The dignity of hypocrisy

Calling a politician out for being a hypocrite is so easy, there’s just no sport in it. It’s almost redundant — as Martin Sheen’s character famously said in “Apocalypse Now” — like giving out speeding tickets at the Indy 500.

But once in a great while, some propped-up empty suit of a candidate goes so far over the hypocrisy line that you just have to say something, out of a sense of sheer decency. Your intelligence can only take a finite number of insults, after all.

Thus is the case this week with presidential candidate Mitt Romney, the Republican Party who backs him and the plight of working women.

But, back to the beginning. It all started last week when someone asked Romney about the struggles of working women, and he deferred to his wife, Ann, saying he’s talked to her, and she gave him insight and practical advice.

That tidbit was seized upon by Democratic pundits, whose eyebrow-raising bemusement was voiced by strategist Hilary Rosen, who questioned Mrs. Romney’s bona fides on the subject, saying, “Ann Romney never worked a day in her life.”

Rosen’s point, that the born-rich, married-rich and still-filthy-rich Ann Romney is a poor choice of advisor on the day-to-day tribulations of working moms, was lost in the resulting brouhaha, as the GOP launched into full outrage mode, saying that President Obama, who somehow became an extension of Hilary Rosen, has no respect for women who work inside the home.
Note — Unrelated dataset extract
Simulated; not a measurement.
{"material": "amorphous SiO₂/largely crystalline HfO₂ with an oxide layer of 50% Nd and 50% U, at 3.6×10¹⁴ cations/cm²", "family": "thinner and thicker dipole layers between amorphous silica and largely crystalline hafnia", "design": {"dopant": "U", "codopant": "Nd", "share": 50, "cations": 4}, "added_cations_1e14_per_cm2": {"Nd": 1.81, "U": 1.81}, "method": "Learned potentials made this structure. NEP89 quenched the two films, and PET-MAD relaxed them, and then, with every mass set to 25 u, melted the middle of the stack at 5000 K, held it at 3200 K for 4.5 ps, cooled it to 1400 K in 9 ps and then to 100 K, and relaxed it. r²SCAN in our DFT code at 500 eV (PAW, Γ point, dipole correction) then relaxed it for up to 12 steps, towards 0.12 eV/Å. Atoms tagged 0 stayed where the potentials put them, and those tagged 2 moved as one body. The undoped stacks' and crystalline oxides' values were calculated beforehand in our DFT code, with the same PAW files. A threshold shift is the vacuum step of a blank, which is the same stack with a layer of HfO₂, less this stack's. The learned potential is poor for open 4f shells, so it melted La in place of Nd, and only the DFT relaxation tells the two apart. There Nd is trivalent, with its 4f electrons held in the core, so their levels are left out of the gap. The blank's layer has as many cations as this one. What HSE06 adds to the blank is taken from a blank with eight. No cell was tested for whether bonds still join the silica to the hafnia.", "check_against_measurements": "At this dose the method failed its check. With La, Al and Y, mean shifts from the blank were 0.165 V off, where predicting no shift gives 0.166, though the three came out in the measured order. From the stack with no layer, which wasn't the check's zero, they were 0.05 V off. The measured values were interpolated or scaled from other doses, and the other elements and quantities are unchecked at this one. No measured shift was compared for Nd. No measured shift was compared for U.", "limits": "There is no silicon channel, gate metal or fixed charge, and the layer was put at the interface by hand. The potentials have no explicit long-range electrostatics. PET-MAD's energies favour large dipoles more than r²SCAN's do, so it probably exaggerates differences between layers. The slab's free faces can set its gap. The melt's height is fixed by an assumed volume for each oxide, which the added thickness mostly repeats.", "note": "This is one small glass. Its step scatters from glass to glass by 0.6 to 1.2 V, depending on the layer, so only the mean of many is a prediction. A state's shares are as our DFT code divides it among the atoms, and another division would give other shares.", "caution": "Some of these results are doubtful; see the notes after them.", "zero_of_the_shifts": "The blank only adds HfO₂ to HfO₂, which should shift nothing, yet its vacuum step lies 0.21 ± 0.05 V from that of the stack with no layer, for an unknown cause. So the zero of these shifts is unsure by about that much, and those from the blank were mostly more negative than the measured ones.", "threshold_shift_of_all_cells_V": {"mean": -0.228, "standard_error": 0.063, "cells": 125, "mean_from_the_stack_with_no_layer": -0.016}, "r2SCAN": {"vacuum_step_hafnia_less_silica_eV": -1.302, "slab_gap_eV": 1.353, "highest_filled_state_shares": {"O": 0.95, "Si": 0.03, "Hf": 0.0, "U": 0.0, "Nd": 0.02}, "lowest_empty_state_shares": {"O": 0.12, "Si": 0.0, "Hf": 0.01, "U": 0.87, "Nd": 0.0}, "threshold_shift_V": 0.051, "largest_force_left_eV_per_angstrom": 0.056, "dopants": {"Nd": {"effective_coordination_number": 4.22, "oxygen_bond_angstrom": 2.31, "share_of_its_oxygens_on_Si": 0.7, "share_of_its_oxygens_on_Hf": 0.3}, "U": {"effective_coordination_number": 5.05, "oxygen_bond_angstrom": 2.072, "share_of_its_oxygens_on_Si": 0.36, "share_of_its_oxygens_on_Hf": 0.64}}, "Si_O_Si_bridges": 43, "oxygens_on_one_Si": 11, "O_O_bonds": 0}, "structure_from_the_learned_potentials": {"cell_angstrom": [10.5, 10.5, 28.0], "elements": "O O Si O O O O O O Si Si Si Si O O Si O Si O O O Si Si O O Si O O Si O O O O Si O Si Si O O Si O O O O O O O O Si O O O Si O O O O Si Si Si Si O Si Si O O O O O Si O O Hf O O Hf O Hf Hf O O O Hf Hf O O Hf O Hf O Hf O O O Hf O Hf O O O O O Hf O O O O O O O O O O O O O O O O Hf O O Hf Hf O O O Hf O O Hf Hf O O O Hf O O Hf Hf O Hf Hf Hf O O U O O O O Nd O Nd O U O", "tags": "1100100101001000111011101110101010011110011010010110010101100001001110102121212121212111222222121111122122221112111121111112112222112222122121221111111111111", "positions_angstrom": [[0.352, 2.942, 12.665], [4.236, 8.482, 9.902], [0.344, 5.976, 6.187], [9.718, 9.804, 5.376], [8.284, 1.312, 11.795], [4.152, 6.838, 7.874], [7.251, 0.693, 5.26], [2.31, 4.305, 13.804], [0.529, 8.757, 7.494], [7.239, 0.063, 11.257], [0.458, 9.596, 8.866], [3.5, 6.407, 6.447], [2.322, 8.139, 13.891], [6.832, 5.11, 6.737], [0.654, 3.058, 7.919], [5.507, 4.121, 6.606], [6.926, 0.029, 9.692], [9.463, 8.763, 11.375], [7.935, 5.6, 9.139], [6.113, 8.684, 7.88], [2.196, 2.201, 9.807], [5.324, 3.375, 9.683], [7.758, 4.75, 10.496], [4.323, 5.068, 5.99], [10.134, 9.513, 12.634], [2.956, 9.003, 10.819], [4.344, 5.523, 16.769], [5.189, 3.599, 8.114], [0.714, 2.072, 9.213], [5.562, 2.706, 5.734], [4.561, 5.845, 13.006], [8.28, 10.356, 7.463], [3.273, 7.342, 15.015], [6.818, 10.139, 8.146], [4.544, 0.043, 5.344], [9.408, 2.669, 11.813], [3.267, 1.622, 10.86], [7.849, 9.129, 11.689], [9.681, 9.38, 9.85], [5.759, 1.071, 5.897], [3.595, 9.379, 7.494], [1.921, 1.74, 14.518], [4.692, 1.999, 10.2], [9.48, 6.137, 7.117], [4.641, 4.587, 10.564], [8.721, 3.647, 7.467], [3.735, 7.748, 5.485], [1.666, 8.974, 9.829], [0.486, 8.895, 5.86], [2.972, 2.375, 12.247], [9.71, 7.182, 11.342], [1.92, 6.02, 6.665], [4.563, 8.34, 8.298], [10.118, 2.157, 10.372], [1.916, 9.595, 5.415], [6.901, 3.396, 10.115], [0.292, 7.362, 5.291], [1.572, 0.36, 15.27], [5.393, 4.916, 11.968], [8.717, 0.44, 5.992], [3.476, 9.358, 5.866], [0.119, 4.393, 5.708], [10.071, 3.192, 6.702], [1.853, 2.81, 13.331], [9.642, 1.796, 5.99], [0.574, 0.648, 8.49], [1.309, 5.723, 17.095], [3.202, 0.058, 11.156], [8.395, 3.113, 13.241], [8.234, 5.179, 7.604], [5.997, 0.486, 12.185], [5.866, 0.78, 7.493], [6.659, 6.006, 21.214], [10.098, 3.295, 18.813], [4.91, 7.119, 20.922], [2.903, 7.016, 17.043], [6.658, 4.633, 22.686], [4.79, 4.619, 18.602], [1.412, 3.342, 22.314], [3.117, 5.871, 19.031], [3.161, 4.633, 22.684], [3.871, 3.121, 15.678], [8.411, 8.592, 22.309], [6.776, 1.889, 13.391], [1.413, 9.848, 20.727], [9.13, 4.235, 11.172], [8.454, 4.555, 18.648], [8.706, 5.634, 16.982], [3.159, 6.006, 21.211], [3.16, 9.883, 22.686], [10.16, 0.759, 21.209], [10.16, 4.636, 22.686], [3.161, 2.192, 22.74], [6.661, 7.442, 22.738], [1.472, 9.685, 18.517], [1.412, 4.597, 20.73], [10.161, 7.103, 17.469], [10.427, 0.555, 18.806], [9.112, 5.828, 14.214], [0.914, 7.388, 13.994], [8.012, 3.012, 17.422], [8.409, 4.597, 20.731], [8.411, 3.342, 22.313], [10.167, 8.502, 18.95], [10.16, 2.194, 22.738], [3.16, 7.442, 22.736], [4.91, 1.871, 20.923], [10.16, 7.445, 22.737], [6.404, 5.408, 14.951], [1.256, 8.294, 16.985], [6.624, 5.4, 19.061], [8.409, 9.847, 20.726], [6.635, 8.52, 18.47], [2.208, 0.281, 16.778], [3.159, 3.344, 18.934], [4.947, 0.41, 17.007], [8.41, 7.122, 20.922], [3.417, 8.525, 18.303], [8.824, 8.403, 16.743], [6.652, 1.521, 16.79], [3.15, 0.538, 19.096], [9.739, 3.319, 15.594], [9.977, 1.948, 17.257], [6.66, 0.756, 21.213], [10.131, 5.802, 19.116], [1.452, 2.699, 17.259], [10.16, 9.885, 22.679], [1.412, 8.592, 22.31], [4.91, 9.844, 20.728], [1.412, 1.874, 20.923], [8.361, 9.536, 18.509], [1.386, 4.315, 18.594], [4.911, 4.595, 20.728], [6.661, 2.192, 22.739], [6.661, 9.883, 22.684], [4.911, 8.59, 22.312], [2.177, 9.682, 14.373], [8.41, 1.873, 20.922], [3.16, 0.757, 21.214], [3.386, 1.899, 17.524], [1.41, 7.122, 20.921], [5.085, 9.694, 18.642], [10.159, 6.008, 21.214], [4.911, 3.341, 22.311], [7.18, 0.548, 14.814], [6.514, 2.903, 15.241], [4.398, 4.66, 14.707], [6.688, 0.548, 19.068], [8.397, 0.516, 17.13], [2.796, 8.191, 12.256], [5.488, 3.55, 12.903], [0.286, 5.749, 12.634], [10.484, 0.449, 15.596], [8.973, 9.461, 14.615], [6.855, 5.528, 11.609], [8.185, 4.418, 15.176], [5.32, 2.851, 17.802]]}, "structure_after_r2SCAN": {"cell_angstrom": [10.5, 10.5, 28.0], "elements": "O O Si O O O O O O Si Si Si Si O O Si O Si O O O Si Si O O Si O O Si O O O O Si O Si Si O O Si O O O O O O O O Si O O O Si O O O O Si Si Si Si O Si Si O O O O O Si O O Hf O O Hf O Hf Hf O O O Hf Hf O O Hf O Hf O Hf O O O Hf O Hf O O O O O Hf O O O O O O O O O O O O O O O O Hf O O Hf Hf O O O Hf O O Hf Hf O O O Hf O O Hf Hf O Hf Hf Hf O O U O O O O Nd O Nd O U O", "tags": "1100100101001000111011101110101010011110011010010110010101100001001110102121212121212111222222121111122122221112111121111112112222112222122121221111111111111", "positions_angstrom": [[0.472, 3.172, 12.642], [4.252, 8.508, 9.894], [0.344, 5.976, 6.187], [9.718, 9.804, 5.376], [8.35, 1.47, 11.73], [4.152, 6.838, 7.874], [7.251, 0.693, 5.26], [2.466, 4.561, 13.586], [0.529, 8.757, 7.494], [7.324, 0.17, 11.25], [0.458, 9.596, 8.866], [3.5, 6.407, 6.447], [2.384, 8.265, 13.808], [6.832, 5.11, 6.737], [0.654, 3.058, 7.919], [5.507, 4.121, 6.606], [6.964, 0.007, 9.702], [9.577, 8.894, 11.395], [7.959, 5.688, 9.101], [6.113, 8.684, 7.88], [2.359, 2.152, 9.597], [5.42, 3.428, 9.664], [7.862, 4.839, 10.455], [4.323, 5.068, 5.99], [10.339, 9.703, 12.555], [2.982, 9.075, 10.774], [4.671, 5.918, 16.6], [5.189, 3.599, 8.114], [0.817, 2.063, 9.175], [5.562, 2.706, 5.734], [4.638, 6.139, 12.734], [8.28, 10.356, 7.463], [3.451, 7.466, 14.83], [6.818, 10.139, 8.146], [4.544, 0.043, 5.344], [9.552, 2.82, 11.758], [3.366, 1.668, 10.753], [7.985, 9.298, 11.81], [9.678, 9.432, 9.838], [5.759, 1.071, 5.897], [3.595, 9.379, 7.494], [2.238, 1.952, 14.346], [4.83, 2.043, 10.194], [9.48, 6.137, 7.117], [4.737, 4.704, 10.436], [8.721, 3.647, 7.467], [3.735, 7.748, 5.485], [1.689, 9.022, 9.803], [0.486, 8.895, 5.86], [3.03, 2.573, 12.028], [9.844, 7.322, 11.349], [1.92, 6.02, 6.665], [4.563, 8.34, 8.298], [10.324, 2.206, 10.418], [1.916, 9.595, 5.415], [6.998, 3.476, 10.104], [0.292, 7.362, 5.291], [1.785, 0.585, 15.068], [5.473, 5.113, 11.815], [8.717, 0.44, 5.992], [3.476, 9.358, 5.866], [0.119, 4.393, 5.708], [10.071, 3.192, 6.702], [2.023, 3.043, 13.187], [9.642, 1.796, 5.99], [0.574, 0.648, 8.49], [1.58, 6.028, 16.856], [3.264, 0.12, 11.137], [8.503, 3.297, 13.117], [8.234, 5.179, 7.604], [6.079, 0.631, 12.153], [5.866, 0.78, 7.493], [6.922, 6.388, 20.947], [10.324, 3.645, 18.559], [5.174, 7.502, 20.656], [3.161, 7.319, 16.931], [6.921, 5.015, 22.419], [5.059, 4.944, 18.373], [1.675, 3.724, 22.047], [3.374, 6.227, 18.787], [3.424, 5.016, 22.418], [4.007, 3.578, 15.51], [8.674, 8.975, 22.042], [6.826, 2.141, 13.227], [1.676, 10.23, 20.46], [9.283, 4.352, 11.044], [8.713, 4.936, 18.388], [8.981, 5.956, 16.674], [3.422, 6.388, 20.944], [3.423, 10.265, 22.419], [10.424, 1.142, 20.943], [10.423, 5.018, 22.419], [3.424, 2.574, 22.473], [6.924, 7.824, 22.472], [1.722, 10.026, 18.291], [1.675, 4.979, 20.463], [10.426, 7.443, 17.158], [10.66, 0.898, 18.574], [9.179, 5.943, 13.896], [0.999, 7.49, 14.024], [8.231, 3.385, 17.171], [8.672, 4.98, 20.464], [8.674, 3.724, 22.046], [10.404, 8.834, 18.667], [10.424, 2.576, 22.471], [3.423, 7.824, 22.469], [5.174, 2.253, 20.656], [10.424, 7.827, 22.47], [6.493, 5.761, 14.681], [1.554, 8.605, 16.78], [6.888, 5.76, 18.792], [8.672, 10.229, 20.459], [6.893, 8.909, 18.206], [2.418, 0.584, 16.576], [3.395, 3.706, 18.673], [5.138, 0.756, 16.756], [8.673, 7.504, 20.655], [3.67, 8.878, 18.13], [9.085, 8.749, 16.46], [6.864, 1.836, 16.636], [3.406, 0.907, 18.849], [9.966, 3.595, 15.353], [10.21, 2.296, 17.005], [6.923, 1.139, 20.946], [10.38, 6.171, 18.835], [1.671, 3.024, 17.026], [10.423, 10.268, 22.412], [1.675, 8.975, 22.043], [5.173, 10.226, 20.462], [1.675, 2.256, 20.656], [8.635, 9.886, 18.252], [1.612, 4.641, 18.351], [5.174, 4.977, 20.461], [6.924, 2.574, 22.472], [6.924, 10.266, 22.418], [5.174, 8.972, 22.045], [2.335, 9.829, 14.24], [8.673, 2.255, 20.655], [3.423, 1.139, 20.947], [3.6, 2.251, 17.269], [1.673, 7.504, 20.654], [5.318, 10.053, 18.392], [10.422, 6.39, 20.947], [5.174, 3.723, 22.045], [7.272, 0.878, 14.694], [6.684, 3.247, 15.082], [4.546, 5.13, 14.559], [6.927, 0.941, 18.776], [8.657, 0.861, 16.873], [2.773, 8.232, 12.175], [5.53, 3.796, 12.81], [0.492, 5.9, 12.534], [10.703, 0.741, 15.349], [9.06, 9.894, 14.461], [6.97, 5.66, 11.527], [8.328, 4.645, 14.99], [5.548, 3.188, 17.575]]}, "notes_on_the_results": {"known_limit": "Where our DFT code holds a lanthanide's 4f shell in the core, it uses pslibrary's PAW files with an added f projector. That projector was set by agreement with VASP, so a repeat in VASP isn't wholly independent. "}, "run_times": ["melt and quench of 2 cells with the learned potential PET-MAD, 64 runs (157 atoms): 1,991 to 5,179 s each on 4 vCPUs (AMD EPYC, Intel Xeon).", "r²SCAN relaxation in our DFT code, 126 runs (157 atoms): 367 to 2,082 s each on 16 vCPUs (AMD EPYC, Intel Xeon).", "HSE06 single point in our DFT code, 4 runs (157 atoms): 545 to 947 s each on 16 vCPUs (AMD EPYC)."]}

“I made a choice to stay home and raise five boys,” Ann Romney tweeted huffily. “Believe me, it was hard work.”

Yes, raising children, especially five boys, is a handful for any mom. Most mothers, though, don’t have the advantages Mrs. Romney enjoyed — specifically, having a small army of maids, nannies, an au pair, housekeepers, cooks and gardeners to do the hard work for them.

Raising five boys was such hard work, Ann Romney hardly found time to ride her dressage horses or attend yachting classes.

Think of all the hard working yet struggling moms you know. Any of them own dressage horses, or even have the slightest idea what dressage is? Probably not. They’re too busy washing and ironing clothes, cleaning the house, helping with homework, paying the bills and stretching the meager grocery budget as far as it can go.

Mitt, God bless him, waded into the fray with this tidbit, “All moms are working moms.” It’s a nice sound bite, and certainly applies to the vast majority of moms in America, but not necessarily the ones who take weekly yachting classes.

Just a few weeks ago, this same Mitt Romney defended the welfare-to-work program he signed into law as Massachusetts’s governor by saying low-income moms on the public dole “need to learn the dignity of work.”

Wait a minute, you say. If poor moms need to learn the dignity of work outside the home, how come rich moms don’t? Don’t they deserve the same dignity, or could it be that the work ethic of the wealthy should remain unquestioned, while that of the working poor should be attacked at every turn?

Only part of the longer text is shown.